At the moment, an FMA can be achieved by calling the (C) maths library routine fma or *fmaf as in
inline proc _fma(x : ?Real, y : Real, z : Real) where Real == real(32)
{
extern proc fmaf(x : real(32), y : real(32), z : real(32)) : real(32);
return fmaf(x, y, z);
}
inline proc _fma(x : ?Real, y : Real, z : Real) where Real == real(
{
extern proc fma(x : real(64), y : real(64), z : real(64)) : real(64);
return fma(x, y, z);
}
Directly calling those routines are slow.
Until there is a discussion about how Chapel should support FMA in its arithmetic without calling those routines, addressing the performance issues in the above is moot.

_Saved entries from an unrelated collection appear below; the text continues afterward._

Relaxed point defects in Li3TaSe4 (I-43m)

Each is one defect in a periodic cell, named by the atoms that it adds and removes. Nearby atoms may have rearranged, and its site needn't be the most stable one. Unless it was free, the lattice is the bulk crystal's, which may come from another functional.

Se in place of one Li atom (Li23Se33Ta8, charge +2, atomic moments summing to 0.7 μB), loosely relaxed in r2SCAN:
64
Lattice="0 0 -10.8427 0 10.8427 0 10.8427 0 0" pbc="T T T"
Se 9.507 1.276 -9.586
Se 3.877 1.367 -9.593
Se 1.37 3.922 -9.583
Se 6.938 9.504 -9.556
Se 1.266 9.645 -9.608
Se 4.238 3.771 -9.483
Li 9.596 4.028 -9.545
Li 6.852 6.83 -9.515
Se 9.573 6.862 -9.547
Li 6.77 1.314 -9.438
Li 1.499 6.839 -9.402
Li 4.181 9.255 -9.441
Ta 1.176 1.486 -9.293
Se 6.628 3.991 -9.268
Se 4.15 6.682 -9.326
Ta 9.37 9.265 -9.328
Se 1.284 1.322 -6.88
Li 1.357 4.019 -6.892
Se 9.272 4.136 -6.896
Ta 3.902 7.012 -6.885
Li 6.896 9.358 -6.884
Se 9.553 9.546 -6.91
Li 3.991 1.369 -6.817
Li 9.371 1.442 -6.824
Li 9.415 6.889 -6.847
Li 1.419 9.386 -6.847
Se 4.119 9.417 -6.771
Se 6.688 1.409 -6.687
Se 1.488 6.729 -6.717
Ta 6.882 3.826 -6.57
Se 4.193 4.227 -6.625
Se 6.629 6.634 -6.644
Se 1.422 4.119 -4.165
Se 4.203 6.626 -4.232
Se 9.347 6.709 -4.152
Se 4.089 1.445 -4.112
Se 6.663 4.146 -4.084
Se 6.729 9.414 -4.131
Se 9.532 1.326 -3.999
Li 1.429 1.435 -3.959
Ta 3.828 3.867 -3.972
Li 9.498 4.021 -3.999
Li 1.407 6.872 -3.962
Ta 6.924 7.011 -3.966
Li 9.435 9.379 -4.024
Se 1.325 9.551 -3.968
Li 6.832 1.368 -3.941
Li 4.002 9.456 -3.925
Ta 9.363 1.528 -1.6
Se 4.126 4.237 -1.586
Ta 1.5 9.349 -1.553
Li 4.069 1.495 -1.482
Li 1.442 4.056 -1.483
Se 6.694 6.72 -1.529
Li 9.371 6.852 -1.487
Li 6.8 9.387 -1.433
Se 6.928 1.294 -1.297
Li 6.907 3.969 -1.302
Se 9.555 3.96 -1.314
Se 1.296 6.931 -1.294
Li 3.968 6.951 -1.346
Se 1.191 1.242 -1.239
Se 3.924 9.623 -1.238
Se 9.644 9.658 -1.192

Se in place of one Li atom (Li23Se33Ta8, charge -2, atomic moments summing to 0.7 μB), loosely relaxed in r2SCAN:
64
Lattice="0 0 -10.8427 0 10.8427 0 10.8427 0 0" pbc="T T T"
Se 3.95 5.439 -10.417
Se 9.583 1.174 -9.627
Se 3.906 1.414 -9.56
Se 1.196 9.583 -9.606
Se 1.122 3.884 -9.524
Li 1.675 6.678 -9.498
Se 9.567 6.885 -9.53
Se 6.907 9.574 -9.54
Li 6.714 1.504 -9.405
Se 6.845 4.158 -9.362
Li 6.883 6.877 -9.45
Li 3.865 9.73 -9.357
Ta 1.486 1.512 -9.349
Li 9.401 3.936 -9.305
Ta 9.314 9.314 -9.276
Se 4.275 7.277 -8.961
Ta 7.011 3.928 -6.968
Li 3.917 1.217 -6.913
Se 1.247 1.251 -6.915
Li 9.394 1.441 -6.884
Li 1.442 3.906 -6.9
Li 9.396 6.825 -6.867
Se 9.517 9.515 -6.859
Se 4.234 4.175 -6.783
Li 1.501 9.386 -6.842
Li 6.757 9.405 -6.831
Se 6.748 1.498 -6.744
Se 9.443 4.11 -6.668
Se 1.377 6.68 -6.691
Se 6.691 6.62 -6.542
Ta 3.804 6.779 -6.537
Se 4.099 9.332 -6.545
Se 4.092 1.464 -4.346
Ta 3.809 3.99 -4.161
Se 6.687 4.184 -4.22
Li 1.484 1.411 -4.084
Se 1.383 4.085 -4.126
Se 9.488 6.7 -4.078
Se 6.748 9.279 -4.08
Se 9.514 1.252 -3.95
Li 6.764 1.403 -3.993
Li 9.383 3.907 -3.98
Se 4.185 6.639 -3.983
Li 1.418 6.864 -3.982
Li 3.983 9.667 -3.979
Ta 7.08 6.84 -3.871
Li 9.38 9.399 -3.942
Se 1.272 9.542 -3.935
Li 3.972 1.257 -1.653
Se 4.218 3.729 -1.736
Ta 9.312 1.487 -1.519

In the meantime, can we get a compiler flag which will force the back-end to do what -mfma achieves in many C compilers and map any explicit call to what appears to be the maths library rouitine fma (or fmaf) to a macro which will directly produce a Fused Multiply machine instruction. This may need to be totally separate from --fast because it has to work when --ieee-float is invoked with --fast.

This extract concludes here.